Publication date: August 2018Source:Journal of Archaeological Science, Volume 96
Author(s): Daniel Patón Domínguez, Jose M. González Bornay, Fidel A. Roig Juñent
The absence of precise dates in Extremadura’s Renaissance heritage can generate ambiguities that hinder the cultural interpretation of regional history. The analysis of the duration of the art styles, the date of construction of buildings and artefacts or the exact determination of restoration periods are severely affected by the absence of specific chronological information. Dendrochronology can help to resolve these unknowns. We analysed historical woods from timbers, painting panelings, ceilings, furniture and art objects, all from two Renaissance monumental buildings: the San Vicente Ferrer church in the city of Plasencia and the Las Veletas palace in Cáceres, both in Spain. We used a local chronology of living trees as reference.

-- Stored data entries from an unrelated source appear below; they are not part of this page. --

| crystal | symmetry | case | measured | method | remark | result |
|---|---|---|---|---|---|---|
| ilmenite-type MnGeO3 | R-3 | - | MnGeO3 (Pbca): volume 12.20 Å³/atom (diffraction) | rigid-ion Morse (force field) | - | mean atomic volume 11 A^3/atom |
| hexagonal molybdenum mononitride (MoN) | P6₃/mmc, No. 194 | +2% biaxial strain in the (0001) plane | unstrained MoN (hexagonal): density 9.18 g/cm³ (theoretical density) | GGA-PBEsol | - | a 2.886 Å; lattice constant c 11.18 Å; D_calc 9.060 g/cm^3; average distance from each atom to its closest neighbor 2.161 Å; minimum first-shell coordination distance d_min of Mo 2.147 Å; longest Mo–neighbour distance in the first coordination sphere 2.202 Å |
| 10H-silicon carbide | P3m1, No. 156 | +3.6% uniaxial strain along [1-100] | unstrained SiC (6H, P63mc): electron mass 0.61 m_e | GGA-PBE | - | effective mass of electrons 0.43 m_e |
| rhombohedral Li₃Co₃MnO₈ | R3̄m, No. 166 | - | - | PBE+U | - | magnetization M 0.2 μB per atom |
| orthorhombic NbRuCo | Imma, No. 74 | - | - | GGA-PBE | doubtful: it includes the strain energy of another functional's geometry | formation energy per atom -0.1 eV per atom |
| tetragonal Ru₈CuAl₇ | I4/mmm, No. 139 | - | - | PET-OMat-S (machine-learned potential) | - | formation energy per atom -0.5 eV per atom |
| cubic ordered Sn₀.₇₅Si₀.₂₅C | P4̄3m, No. 215 | -0.8% biaxial strain in the (001) plane | - | HSE06@PBE | - | calculated band gap 2.3 eV |
| trigonal Cu₂Sb₂Se₅ | P3̄m1, No. 164 | - | - | PBE+D3(BJ) | doubtful | density of states within about 0.2 eV of the Fermi energy 0.585 states/eV per atom |
| TaGe | P63/mmc | - | - | DFT-LDA | - | density of states within about 0.2 eV of the Fermi energy 0.846 states/eV per atom; mean Fermi velocity ⟨v_F⟩ 4.054 10⁵ m/s |
| orthorhombic Sr₂Zr₂O₃S₃ | Pmmm, No. 47 | - | - | GGA-PBE | - | a 4.744 Å; b lattice parameter 5.140 Å; lattice constant c 8.147 Å; D_calc 4.195 g/cm^3; average distance from each atom to its closest neighbor 2.419 Å |
| Cu2In5 | I4/mmm | at 2 GPa | - | GGA-PBE | - | a 3.258 Å; lattice constant c 27.92 Å; D_calc 7.856 g/cm^3; average distance from each atom to its closest neighbor 2.957 Å; minimum first-shell coordination distance d_min of In 2.827 Å; longest In–neighbour distance in the first coordination sphere 3.380 Å |
| HfSnO4 | Cmmm | +0.5% biaxial strain in the (001) plane | - | PET-OMat-S (machine-learned potential) | - | E_strain 0.600 meV per atom; average in-plane stress (tensile positive) 1.524 GPa |
| cubic perovskite SRO | - | - | SrRuO3 (Pnma): longitudinal speed of sound 6.312 km/s (polycrystal, 295 K, experimental column of Table IV), transverse speed of sound 3.083 km/s (polycrystal, 295 K, experimental column of Table IV); SrRuO3 (orthorhombic distorted perovskite, Pnma): Debye temperature 368 K (ceramic, calorimetric, thermal relaxation calorimetry) | MACE-MPA-0 (machine-learned potential) | - | longitudinal wave speed c_L in a polycrystal 6.313 km s⁻¹; transverse wave speed c_T in a polycrystalline solid 3.059 km s⁻¹; Debye temperature from elastic wave velocities 439.6 K |
| orthorhombic ordered Cd₀.₇₅Zn₀.₂₅S₀.₇₅Se₀.₂₅ | Ima2, No. 46 | - | - | PET-OMat-S (machine-learned potential) | - | polycrystalline shear modulus in the Voigt-Reuss-Hill approximation 20.13 GPa; aggregate Young's modulus Y (VRH) 53.66 GPa; highest Γ-point phonon frequency of the simulation cell 279.7 cm^-1; ΔE vs. R3m order 1.027 meV per atom |
| CaCu5-type YCo₅ | - | -1.5% biaxial strain in the (0001) plane, other dimensions held | unstrained YCo5 (CaCu5 type, P6/mmm): saturation moment per atom 1.37 μB (1.4 K) | DFT-LDA | - | magnetization M 1.0 μB per atom |
| rhombohedral TiGaO₃ | R3c, No. 161 | on the lattice of TiInO3 | - | GGA-PBEsol | - | average distance from each atom to its closest neighbor 2.001 Å; ⟨d⟩ from the Ga site to its 6 NNs 2.185 Å |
Calculations on Tl4AgInTe4 in I222 with DFT (PBEsol) yield a magnetic moment per atom of 0.0 Bohr magnetons per atom.

With r2SCAN+U, we obtain for CrScF$_{5}$ in C2/c, #15 a magnetic moment per atom of 0.0 Bohr magnetons per atom.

r²SCAN predicts that La2NiPt3P4 (P-4m2) has a ΔE_f of -1.11 eV per atom.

HSE06 with spin-orbit coupling run on Bi15AlO24 (P1) finished: HSE06 spin splitting at the conduction band minimum = 10 meV, linear spin-splitting coefficient at the conduction band minimum (HSE06) = 0.27 eV Å, Rashba contribution to the spin texture at the conduction band edge (HSE06) = 17 %, HSE06 single-axis weight of the spin polarisation at the bottom of the conduction band = 74 %, HSE06 overall share of conduction-band-edge spins along a single axis = 74 %, valley splitting at the valence band maximum (HSE06) = 0.000 meV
Computed values

DFT (PBEsol) run on MgZnIn(11-20) surface (space group P-6m2), slab thickness = 11.6 Å finished: surface energy per unit area = 0.7 J/m2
First-principles data

compound & symmetry & theory & optical dielectric constant (real part, 633 nm) & imaginary part of the dielectric function at 633 nm \\
\hline
Ca2ScZrSb4 & P2/m & r²SCAN+rVV10 & 1.2 & 9.1 \\
Ta4C2AsP & No. 187 & r2SCAN & 0.91 & 21 \\
LaGaSnGe & Pmmm & r2SCAN & -20 & 22 \\
ordered YNi2Sn0.5Ge1.5 & No. 115 & r2SCAN & -2.1 & 13 \\
SrMgZn2Ga & I4mm & r2SCAN & -7.3 & 21 \\
Al4Zn2Ca & No. 65 & r2SCAN & -14 & 32 \\
Sc3Cu4Zn2 & C2/m & r2SCAN & -11 & 12 \\
V3CAs & No. 63 & r2SCAN & -3.0 & 25 \\
In2Pt3RhY2 & No. 156 & r2SCAN & -3.9 & 16 \\
AlRu4Zr2Sc & No. 166 & r2SCAN & 11 & 15 \\
Pt2SrAs2 & No. 129 & r2SCAN & -5.0 & 10 \\
ZrPdBaS3 & No. 11 & r2SCAN & 11 & 3.6 \\
Ga3Y2Ge2 & No. 12 & r2SCAN & -3.5 & 30 \\
AgCu2Sr2 & No. 71 & r2SCAN & -8.6 & 9.0 \\
Al3Zn3Nb & No. 166 & r2SCAN & 6.5 & 12 \\
Au2La4N & No. 139 & r2SCAN & -2.0 & 18 \\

This living chronology was developed with tree-ring data hosted in the International Tree Ring Data Bank (ITRDB) but reinforced with recent wood samplings from the Sierra de Gredos, a mountainous area close to the historic sites. After a step-by-step crossdating process, the historical timbers were dated and a floating chronology was built. The comparison between this floating chronology and that obtained from living trees reached a Pearson-r correlation of 0.65 with a temporal overlap of 106 years. Thus the living tree-ring chronology was extended 253 years into the past (from 1769 CE to 1516 CE), allowing the dating of new historical materials that may arise in the future for this period and confirming that tree-ring dating is a feasible technique to use in the dating of historic buildings and artefacts in western Spain. The results indicate that it is feasible to admit that Mudejar art, a mixture of Arab and Christian styles, remained in active development in Extremadura for much longer than in any other regions of Spain.